Our non-degree options, which include a graduate-level certificate or individual courses, have somewhat relaxed requirements and standards compared to the MS program. As a result, these options are attractive for students preparing for a future graduate degree or who were unsuccessful in their CFRM MS applications.
Computational Finance Certificate
Applicants to a Computational Finance certificate program should prepare a one-page letter of application and provide a current resume and detailed academic history, including transcripts. No test scores or recommendation letters are required. International students do not require any kind of visa, as the certificate programs are fully online. Please apply on the CFRM website directly (linked below).

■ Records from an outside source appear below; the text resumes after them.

1. Ti2InC (P63/mmc), at the r2SCAN equilibrium geometry: LAK + Boltzmann transport with a constant mean free path (remark: the same calculation in r2SCAN missed its lab check; the mean Hall coefficient's sign depends on the scattering that is assumed; so anisotropic that a polycrystal's value can lie far from the mean) apparent carrier density 1/(e·abs(⟨R_H⟩)) at 295 K 8.07 ×10²² cm⁻³, Hall-effect mobility at 295 K per nm of carrier mean free path 0.395 cm²/Vs
2. CsHg2 (Imma), relaxed using the r2SCAN functional, a the shortest axis and c the longest: r²SCAN + SOC + Boltzmann transport with a constant mean free path (remark: the same calculation in r2SCAN missed its lab check) apparent carrier density 1/(e·abs(⟨R_H⟩)) at 295 K 4.35 ×10²² cm⁻³, Hall-effect mobility at 295 K per nm of carrier mean free path 0.428 cm²/Vs
3. NiP3 (Im-3), r2SCAN structure: r²SCAN + Boltzmann transport with a constant mean free path (remark: this method missed its lab check; the bands' parts of the mean Hall coefficient nearly cancel, so unequal scattering could change even its sign) apparent carrier density 1/(e·abs(⟨R_H⟩)) at 295 K 3.40 ×10²² cm⁻³, Hall-effect mobility at 295 K per nm of carrier mean free path 0.867 cm²/Vs
4. Zr2Au2In (P4/mbm), at the r2SCAN equilibrium geometry: r²SCAN + SOC + Boltzmann transport with a constant mean free path (remark: the same calculation in r2SCAN missed its lab check; so anisotropic that a polycrystal's value can lie far from the mean) apparent carrier density 1/(e·abs(⟨R_H⟩)) at 295 K 5.54 ×10²² cm⁻³, Hall-effect mobility at 295 K per nm of carrier mean free path 0.550 cm²/Vs
5. NiTe (R-3m), at the r2SCAN equilibrium geometry: r²SCAN + SOC + Boltzmann transport with a constant mean free path (remark: the same calculation in r2SCAN missed its lab check; without dispersion, so weakly bound layers or chains may lie too far apart) apparent carrier density 1/(e·abs(⟨R_H⟩)) at 295 K 3.34 ×10²² cm⁻³, Hall-effect mobility at 295 K per nm of carrier mean free path 1.59 cm²/Vs
6. Hf3Ir5B2 (P4/mbm), at the r2SCAN equilibrium geometry: PBEsol + Boltzmann transport with a constant mean free path (remark: the same calculation in r2SCAN missed its lab check; so anisotropic that a polycrystal's value can lie far from the mean; numerically unsure, as it hardly conducts in one direction) apparent carrier density 1/(e·abs(⟨R_H⟩)) at 295 K 0.170 ×10²² cm⁻³
7. CsCl-type ScRu, at the r2SCAN equilibrium geometry: HSE06 + Boltzmann transport with a constant mean free path (remark: the same calculation in r2SCAN missed its lab check) apparent carrier density 1/(e·abs(⟨R_H⟩)) at 295 K 9.93 ×10²² cm⁻³, Hall-effect mobility at 295 K per nm of carrier mean free path 0.865 cm²/Vs
8. Li2AgSn (Fm-3m), at the r2SCAN equilibrium geometry: r²SCAN + SOC + Boltzmann transport with a constant mean free path (remark: the same calculation in r2SCAN missed its lab check; the lattice has imaginary phonons at 295 K in one or more functionals) apparent carrier density 1/(e·abs(⟨R_H⟩)) at 295 K 8.53 ×10²² cm⁻³, Hall-effect mobility at 295 K per nm of carrier mean free path 0.687 cm²/Vs
9. LuRh3B2 (P6/mmm), at the r2SCAN equilibrium geometry: r²SCAN + SOC + Boltzmann transport with a constant mean free path (remark: the same calculation in r2SCAN missed its lab check; may not be converged; so anisotropic that a polycrystal's value can lie far from the mean) apparent carrier density 1/(e·abs(⟨R_H⟩)) at 295 K 4.36 ×10²² cm⁻³, Hall-effect mobility at 295 K per nm of carrier mean free path 1.13 cm²/Vs
10. BaIn2 (Imma), relaxed using the r2SCAN functional, a the shortest axis and c the longest: r²SCAN + Boltzmann transport with a constant mean free path (remark: this method missed its lab check; the bands' parts of the mean Hall coefficient nearly cancel, so unequal scattering could change even its sign) apparent carrier density 1/(e·abs(⟨R_H⟩)) at 295 K 0.653 ×10²² cm⁻³, Hall-effect mobility at 295 K per nm of carrier mean free path 1.55 cm²/Vs
11. HfOsP (P-62m), r2SCAN structure: r²SCAN + Boltzmann transport with a constant mean free path (remark: this method missed its lab check; so anisotropic that a polycrystal's value can lie far from the mean) apparent carrier density 1/(e·abs(⟨R_H⟩)) at 295 K 1.04 ×10²² cm⁻³, Hall-effect mobility at 295 K per nm of carrier mean free path 3.77 cm²/Vs
12. Li4La3Ge4 (Immm), r2SCAN structure, axes a < b < c: r²SCAN + Boltzmann transport with a constant mean free path (remark: this method missed its lab check; so anisotropic that a polycrystal's value can lie far from the mean) apparent carrier density 1/(e·abs(⟨R_H⟩)) at 295 K 0.779 ×10²² cm⁻³, Hall-effect mobility at 295 K per nm of carrier mean free path 2.27 cm²/Vs
13. Mg4Rh7P6 (Im-3m), at the r2SCAN equilibrium geometry: r²SCAN + Boltzmann transport with a constant mean free path (remark: this method missed its lab check) apparent carrier density 1/(e·abs(⟨R_H⟩)) at 295 K 0.673 ×10²² cm⁻³, Hall-effect mobility at 295 K per nm of carrier mean free path 3.06 cm²/Vs
14. A15 V3Sb, at the r2SCAN equilibrium geometry: LAK + Boltzmann transport with a constant mean free path (remark: the same calculation in r2SCAN missed its lab check) apparent carrier density 1/(e·abs(⟨R_H⟩)) at 295 K 0.645 ×10²² cm⁻³, Hall-effect mobility at 295 K per nm of carrier mean free path 2.83 cm²/Vs
15. Cu3Al (Pmmn), geometry optimized at the r²SCAN level, axis convention a < c < b: PBEsol + Boltzmann transport with a constant mean free path (remark: the same calculation in r2SCAN missed its lab check) apparent carrier density 1/(e·abs(⟨R_H⟩)) at 295 K 13.0 ×10²² cm⁻³, Hall-effect mobility at 295 K per nm of carrier mean free path 0.634 cm²/Vs
16. Mo2OsB2 (Pnnm), r2SCAN-relaxed structure, c < a < b: r²SCAN + Boltzmann transport with a constant mean free path (remark: this method missed its lab check; the bands' parts of the mean Hall coefficient nearly cancel, so unequal scattering could change even its sign) apparent carrier density 1/(e·abs(⟨R_H⟩)) at 295 K 7.83 ×10²² cm⁻³, Hall-effect mobility at 295 K per nm of carrier mean free path 0.641 cm²/Vs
{"formula": "RhIr2", "case": "(001) slab, ca. 11 Å thick", "xc": "HSEsol", "calculated energy gap [eV]": 0.0}
{"formula": "rhombohedral CsClF6", "sg": "R-3, rhombohedral", "xc": "PBEsol", "atomic volume [Å^3/atom]": 17}
{"formula": "tetragonal PtTi2ScN", "sg": "I4/mcm, tetragonal", "xc": "r²SCAN", "enthalpy of formation [eV per atom]": -1.5}
{"formula": "monoclinic TiSc4O4Se4", "sg": "C2/m, monoclinic", "case": "(110) slab, d_slab = 10.1 Å", "xc": "HSE06", "E_vac − E_CBM [eV]": 4.7}
{"formula": "Pb2Sn4SSe5", "sg": "P1", "case": "Bi substituting for Se (site 3 of 5), 1 in 10", "xc": "LDA", "calculated electronic gap between occupied and empty levels [eV]": 0.000}
{"formula": "monoclinic Zr2SeTe2S", "sg": "Cm, monoclinic", "xc": "r2SCAN+D3(BJ)", "shear modulus (VRH average) [GPa]": 19.75, "aggregate Young's modulus Y (VRH) [GPa]": 48.15, "enthalpy of mixing ΔH_mix from the Pm end members Zr2SeTe3 and Zr2SeS3 [meV/atom]": 2.126, "Poisson's ratio (Voigt–Reuss–Hill average)": 0.219}
{"formula": "monoclinic PtHf3S8", "sg": "P2/m, monoclinic", "xc": "MACE-MPA-0+D3(BJ) (machine-learned potential)", "shear modulus (VRH average) [GPa]": 20.87, "aggregate Young's modulus Y (VRH) [GPa]": 53.82, "Poisson's ratio (Voigt–Reuss–Hill average)": 0.289}
{"formula": "CaSnO3", "sg": "Pnma", "case": "Nb substituting for Sn, 1 in 8", "xc": "r2SCAN+rVV10", "remark": "doubtful: it includes the strain energy of another functional's geometry", "substitution energy E_sub [eV]": -2.3}
{"formula": "Sc5In2AlN8", "sg": "C222", "case": "neutral Al-on-In antisite, 48-atom cell", "xc": "HSE06", "calculated largest gap near E_F [eV]": 2.149, "calculated electronic gap between occupied and empty levels [eV]": 2.149}
{"formula": "tetragonal TiLaSi", "sg": "P4/nmm, tetragonal", "xc": "TPSS", "electronic DOS in a window of about ±0.4 eV centered on the Fermi energy [states/eV per atom]": 1.226}
{"formula": "ZrZn3", "sg": "P63/mmc", "case": "(0001) surface, 8.6 Å film", "xc": "r2SCAN+SOC", "E_vac − E_F [eV]": 3.9}
{"formula": "trigonal tin(II) bromide", "sg": "P-3m1, trigonal", "case": "freestanding sheet, 1L nanosheet", "xc": "r2SCAN+rVV10", "mean nearest-neighbour distance [Å]": 2.997, "out-of-plane distance between the outermost atoms [Å]": 3.375, "a [Å]": 4.291}
{"formula": "YTiIr2Al", "sg": "I-4m2", "case": "neutral Y vacancy, 25-atom cell, from the pure elements", "xc": "SevenNet-0 (machine-learned potential)", "formation energy [eV]": 4.3}
{"formula": "Hf2Se3Te", "sg": "P2/m", "case": "neutral Li interstitial, 24-atom cell, from the pure elements", "xc": "HSE06+D3(BJ)", "remark": "doubtful: it includes the strain energy of another functional's geometry", "formation energy [eV]": -1.8}
{"formula": "hcp tin", "case": "(11-20) slab, d_slab = 11.8 Å", "xc": "PBEsol", "E_vac − E_F [eV]": 4.1, "expt.": "Sn (β, tetragonal, I41/amd): work function = 4.38 eV (photoelectric)"}
{"formula": "orthorhombic BiCuSe2", "sg": "Pnma, orthorhombic", "xc": "SevenNet-l3i5+D3(BJ) (machine-learned potential)", "compression modulus [GPa]": 51}
{"formula": "monoclinic CuY6Se3S2", "sg": "C2/m, monoclinic", "xc": "PET-OMat-S (machine-learned potential)", "shear modulus (VRH average) [GPa]": 39.86, "aggregate Young's modulus Y (VRH) [GPa]": 100.8, "Poisson's ratio (Voigt–Reuss–Hill average)": 0.265, "longitudinal acoustic velocity (polycrystalline average) [km s⁻¹]": 4.806, "speed of sound (shear waves, polycrystal) [km s⁻¹]": 2.719, "Debye temperature from elastic wave velocities [K]": 316.3}
{"formula": "orthorhombic AgYSrSSe2", "sg": "Cmcm, orthorhombic", "xc": "PBEsol", "Debye temperature from elastic wave velocities [K]": 269.6}
{"formula": "orthorhombic BeSiN2", "sg": "Pna21", "case": "Re substituting for Si, 1 in 8", "xc": "TASK", "total spin moment per cell [Bohr magnetons]": 1.005, "largest local spin magnetic moment μ_spin [Bohr magnetons]": 0.847}
{"formula": "rhombohedral SbSnPS6", "sg": "R3, rhombohedral", "case": "Pb-on-Sb substitution, 1 of 4 replaced", "xc": "r²SCAN", "substitution energy E_sub [eV]": -0.4}
{"formula": "rhombohedral Pd2PtGe4", "sg": "R-3m, rhombohedral", "case": "Ni-on-Pt substitution, 1 of 4 replaced", "xc": "r²SCAN", "electronic DOS in a window of about ±0.4 eV centered on the Fermi energy [states/eV per atom]": 0.359}
{"formula": "orthorhombic BiSr5As2", "sg": "Fmmm, orthorhombic", "case": "Sb-on-As substitution, 1 of 8 replaced", "xc": "PBEsol", "electronic DOS in a window of about ±0.4 eV centered on the Fermi energy [states/eV per atom]": 0.313}
{"formula": "rhombohedral Ti3LiO6", "sg": "R3, rhombohedral", "case": "neutral Ti-on-Li antisite, 40-atom supercell, referenced to the pure elements", "xc": "r²SCAN", "formation energy [eV]": 0.0}
{"formula": "cubic CaZrF6", "sg": "Fm-3m", "case": "(001) surface, 12.8 Å film", "xc": "r²SCAN", "valence band maximum below the vacuum level [eV]": 9.9}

triclinic GaPSSe3 (space group P1) | PET-OMAD-S (machine-learned potential) (remark: without LO-TO splitting) | top optical phonon 499 cm⁻¹
tetragonal LaTaAsO (space group P4/nmm) | GGA-PBEsol (remark: without LO-TO splitting) | top optical phonon 441 cm⁻¹
hexagonal CePdP (space group P6_3/mmc) | PET-OMat-S (machine-learned potential) (remark: without LO-TO splitting) | top optical phonon 294 cm⁻¹
zinc-blende gallium mononitride, under +1.5% shear between [110] and [001] | r²SCAN (remark: without LO-TO splitting) | top optical phonon 551 cm⁻¹ [lab value: unstrained GaN (F-43m): highest zone-centre phonon 552 cm⁻¹]
Zr2Co (space group I4/mcm) | HSE (remark: without LO-TO splitting) | top optical phonon 212 cm⁻¹
cubic YCrF6 (space group Fm-3m), keeping the YTiF6 lattice | GGA-PBEsol (remark: without LO-TO splitting) | top optical phonon 591 cm⁻¹
monoclinic Ag2CaCl4 (space group C2/m) | r2SCAN+D3(BJ) (remark: without LO-TO splitting) | top optical phonon 243 cm⁻¹
tetragonal Y3LiCu2 (space group P4/mmm) | HSE (remark: without LO-TO splitting) | top optical phonon 337 cm⁻¹
ZrSnPtS6 (space group P3m1) | rVV10 (remark: without LO-TO splitting) | top optical phonon 339 cm⁻¹
cubic FeVF6 (space group Fm-3m), keeping the FeNbF6 lattice | r²SCAN (remark: doubtful: the cells may be in different spin or electronic states, so their differences needn't come from the stated change; without LO-TO splitting) | top optical phonon 345 cm⁻¹
monoclinic Cd2HgSeTe2 (space group Cm), under +1.12% shear between [001] and [010] | Stillinger-Weber (force field) (remark: without LO-TO splitting) | top optical phonon 233 cm⁻¹
tetragonal Cs2K2OAt2 (space group I4/mmm), keeping the Cs2Rb2OAt2 lattice | PET-MAD-S 1.6+D3(BJ) (machine-learned potential) (remark: without LO-TO splitting) | top optical phonon 251 cm⁻¹
orthorhombic Ba2Sb2O7 (space group Imma), keeping the Sr2Sb2O7 lattice | r²SCAN (remark: without LO-TO splitting) | top optical phonon 826 cm⁻¹
MgYCu4 (space group F-43m), on the lattice of MgYCo4 | r²SCAN (remark: without LO-TO splitting) | top optical phonon 296 cm⁻¹
Li2ZrP2 (space group P-3m1) | HSE (remark: without LO-TO splitting) | top optical phonon 431 cm⁻¹
In2SnTeO8 (space group Cmmm), at 2 GPa | HSE (remark: without LO-TO splitting) | top optical phonon 789 cm⁻¹
monoclinic Cu2ZnSnSeTe3 (space group Cm), +3% isotropic strain within the (001) plane | PET-OMat-S (machine-learned potential) (remark: without LO-TO splitting) | top optical phonon 186 cm⁻¹
hexagonal VTe2 (vanadium(IV) telluride) (space group P-6m2), keeping the MoTe2 lattice | r2SCAN+rVV10 (remark: without LO-TO splitting) | top optical phonon 311 cm⁻¹
orthorhombic ZrRhPdAu (space group Pmmm) | PET-MAD-S 1.6 (machine-learned potential) (remark: without LO-TO splitting) | top optical phonon 187 cm⁻¹
cubic YZrIn2 (space group Fm-3m) | HISS (remark: without LO-TO splitting) | top optical phonon 167 cm⁻¹
MgRhSb (space group F-43m) | HISS (remark: without LO-TO splitting) | top optical phonon 252 cm⁻¹
cubic In4BiSb3 (space group P-43m), +0.8% uniaxial deformation along [001] | r²SCAN (remark: without LO-TO splitting) | top optical phonon 168 cm⁻¹
cubic Nb6RuSn (space group Pm-3) | HSE (remark: without LO-TO splitting) | top optical phonon 267 cm⁻¹
Cd2Sn3O8 (space group C2/m) | HSE (remark: without LO-TO splitting) | top optical phonon 668 cm⁻¹
cubic Ar (argon) (space group Pm-3n), under 6 GPa | r2SCAN+D3(BJ) (remark: without LO-TO splitting) | top optical phonon 263 cm⁻¹
monoclinic Ca3WO6 (tricalcium tungstate) (space group C2/m) | GGA-PBEsol (remark: without LO-TO splitting) | top optical phonon 808 cm⁻¹ [lab value: Ca3WO6 (P21/c): highest zone-centre phonon 811 cm⁻¹ (powder, Raman)]
AuCdAlS3 (space group Cm) | HSE (remark: without LO-TO splitting) | top optical phonon 477 cm⁻¹
trigonal Sr3SSe2 (space group P-3m1), under 1 GPa | r2SCAN+D3(BJ) (remark: without LO-TO splitting) | top optical phonon 245 cm⁻¹
tetragonal SrLa2Hg3 (space group P4/mmm), under +1.5% shear between [100] and [001] | PET-MAD-S 1.6 (machine-learned potential) (remark: without LO-TO splitting) | top optical phonon 115 cm⁻¹
Ba2CdTe2F2 (space group P-4m2), on the lattice of Ba2ZnTe2F2 | r²SCAN (remark: without LO-TO splitting) | top optical phonon 270 cm⁻¹
trigonal LuHfNbO6 (space group P-31c) | r²SCAN (remark: without LO-TO splitting) | top optical phonon 728 cm⁻¹
SiS (space group Cmc21), +2% biaxial strain in the (010) plane | rVV10 (remark: without LO-TO splitting) | top optical phonon 551 cm⁻¹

compound  symmetry  case  method  remark  result  expt.
Hg2SSe  Pmn21, #31  -  PBEsol+U  -  theoretical band-gap energy 0.00 eV  -
A15 Nb3Ge  -  +3% axial strain in the [001] direction  MS2  -  theoretical band-gap energy 0.00 eV  unstrained Nb3Ge (A15, Pm-3n): band gap = 0 eV (a metal, no gap)
Si3C2Ge  I-4m2, #119  biaxially strained by +3% in the (100) plane  PBEsol  -  mean density of states in a window of roughly ±0.2 eV centred on EF 0.206 states/eV per atom; ħω_p (directional average) 4.885 eV; (ρλ)_avg over directions 17.69 10⁻¹⁶ Ω m²; mean in-plane normal stress in the tension-positive convention 4.653 GPa  -
Al6P2As3Sb  P-4m2  -  r²SCAN  -  softest optical mode frequency at q = 0 (negative if unstable) 61.48 cm^-1  -
Ba2SeH2  I4/mmm  +0.5% biaxial strain in the (100) plane  HSE06  -  theoretical min. direct gap 2.933 eV; energy difference ΔE with respect to the unstrained lattice 0.330 meV atom⁻¹; mean in-plane normal stress in the tension-positive convention 0.425 GPa  -
CdCN2  I-42d, #122  (100) plane strained biaxially by +1.5%, remaining dimensions unchanged  PBEsol  -  energy difference ΔE with respect to the unstrained lattice 3.866 meV atom⁻¹; mean in-plane normal stress in the tension-positive convention 2.431 GPa  -
Mo2LaC2  I4/mmm, #139  -  HSE06  -  mean atomic volume 15.0 Å3/atom  -
BaCdIn3  I4mm  -  PET-OMAD-S (machine-learned potential)  without LO-TO splitting  highest-frequency Γ mode without LO–TO splitting 156 cm^-1  -
Pt3YB  P4mm, #99  -  BEEF-vdW  -  theoretical band-gap energy 0.00 eV  -
GaIBr  C2/m, #12  -  vdW-DF-cx  -  harmonic mean of the directional hole effective masses 0.820 m_e; isotropic shear modulus μ (Hill approximation) 6.34 GPa; Young's modulus (Voigt–Reuss–Hill average) 16.00 GPa; maximum phonon frequency at Γ (simulation cell) 287.1 cm^-1; νH 0.263  -
InPdMg2  P4/mmm, #123  -  r²SCAN  -  ρ0λ within the basal plane 10.73 10⁻¹⁶ Ω m²; ρ × λ parallel to the c axis 9.702 10⁻¹⁶ Ω m²  -
ZnTe  F-43m  +0.8% uniaxial strain along [111]  PBEsol  -  energy difference ΔE with respect to the unstrained lattice 0.388 meV atom⁻¹; uniaxial stress σ (positive in tension) 0.634 GPa  -
AlZr  Cmcm, #63  lattice fixed to that of ZrSi  PBEsol  -  mean density of states in a window of roughly ±0.2 eV centred on EF 0.783 states/eV per atom  -
RuHfBaAs2  I-4m2, #119  lattice fixed to that of BaTaRuAs2  PBEsol+DMFT  -  largest long-lived d-shell local moment in the paramagnetic state 0.204 Bohr magnetons; highest instantaneous on-site magnetic moment of the d electrons 1.512 Bohr magnetons; quasiparticle mass enhancement factor m*/mb 1.164  -
MnLiCsTe2  I-4m2, #119  biaxially strained by -1.6% in the (001) plane  r²SCAN  not the ground state  largest on-site spin moment 4.540 Bohr magnetons; energy difference ΔE with respect to the unstrained lattice 2.333 meV atom⁻¹; mean in-plane normal stress in the tension-positive convention -0.718 GPa  -
MgBa3Ge2  Pn-3m, #224  -  LDA  -  formation energy from the elements -0.30 eV per atom  -
Cu4PdYb  F-43m, #216  -  r²SCAN  -  mean atomic volume 14.2 Å3/atom  -
In2SrO4  Pnma, #62  biaxially strained by -1% in the (010) plane  PBEsol  without LO-TO splitting  highest-frequency Γ mode without LO–TO splitting 597 cm^-1  -
Al5CuW4  P4/mmm, #123  -  r²SCAN  -  mean atomic volume 15.1 Å3/atom  -
Ga3CuAs2Se2  P-4m2, #115  -  HSE06  -  theoretical band-gap energy 1.01 eV  -
Zr2TaIn  P4/mmm  -  LDA  -  mean atomic volume 19.9 Å3/atom  -
Sn2PtSrSi  I4mm, #107  -  HSE06  -  mean atomic volume 23.3 Å3/atom  -
Cs2CuInCl6  Fm-3m  -  HSE06  without LO-TO splitting  highest-frequency Γ mode without LO–TO splitting 267 cm^-1  -
In4ScLuS8  C2/m, #12  -  LDA  -  mean density of states in a window of roughly ±0.4 eV centred on EF 0.381 states/eV per atom  -
Mg2GeO4  Cmc21, #36  -  PBEsol  -  static relative permittivity 19.8  -
Al3Co2Ni  P4/mmm, #123  -  HSE06  -  mean density of states in a window of roughly ±0.2 eV centred on EF 0.223 states/eV per atom  -
NbTaV  I4mm, #107  -  PBEsol  -  (ρλ)_avg over directions 4.792 10⁻¹⁶ Ω m²; ρ0λ within the basal plane 4.231 10⁻¹⁶ Ω m²; ρ × λ parallel to the c axis 6.523 10⁻¹⁶ Ω m²; νH 0.402; vL (polycrystal) 4.701 km s⁻¹; S-wave velocity of the polycrystalline material 1.901 km s⁻¹  -
Ge8SiC  Imm2, #44  biaxially strained by -3.6% in the (001) plane  PBEsol  -  softest optical mode frequency at q = 0 (negative if unstable) 53.61 cm^-1  -
MgCd3Te2SSe  Pm  -  PBEsol  -  vL (polycrystal) 3.562 km s⁻¹; S-wave velocity of the polycrystalline material 1.662 km s⁻¹; θD from elastic constants 180.0 K  -
Zn3Au2Cu  P4/mmm, #123  -  PBEsol  without LO-TO splitting  highest-frequency Γ mode without LO–TO splitting 190 cm^-1  -
PdSe2Br6  P-1  at 4 GPa  M06-2X  -  theoretical band-gap energy 4.28 eV  -
Al2CO  R-3m, #166  -  r²SCAN  without LO-TO splitting  highest-frequency Γ mode without LO–TO splitting 789 cm^-1  -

Students who are approved to enroll will be given instructions on how to complete the PCE application and registration process. Admitted students to the Computational Finance certificate who wish to reserve the option to apply up to 12 credits toward the CFRM-MS at a later date should complete a GNM application with the UW Graduate School.
Single Course Study
Please determine which course(s) you want to take and follow the instructions on the application page below (or via the “Apply Now” link above). As a reminder, applicants must meet all course prerequisites.
Each course or certificate program listed on this website includes information on prerequisites. These are minimum requirements established by our faculty for students to have a fair chance of success in the course. The skills required should be recent and complete such that you retain a full working knowledge of the subject. Completion of a relevant course 10+ years ago, AP credit from a high school calculus course, basic “survey” courses or “calculus for business” classes do not constitute adequate preparation.
Prerequisites exist for your benefit, not that of the CFRM program. Dated or inadequate preparation results in students failing to complete the coursework or struggling beyond the level of a reasonable intellectual challenge.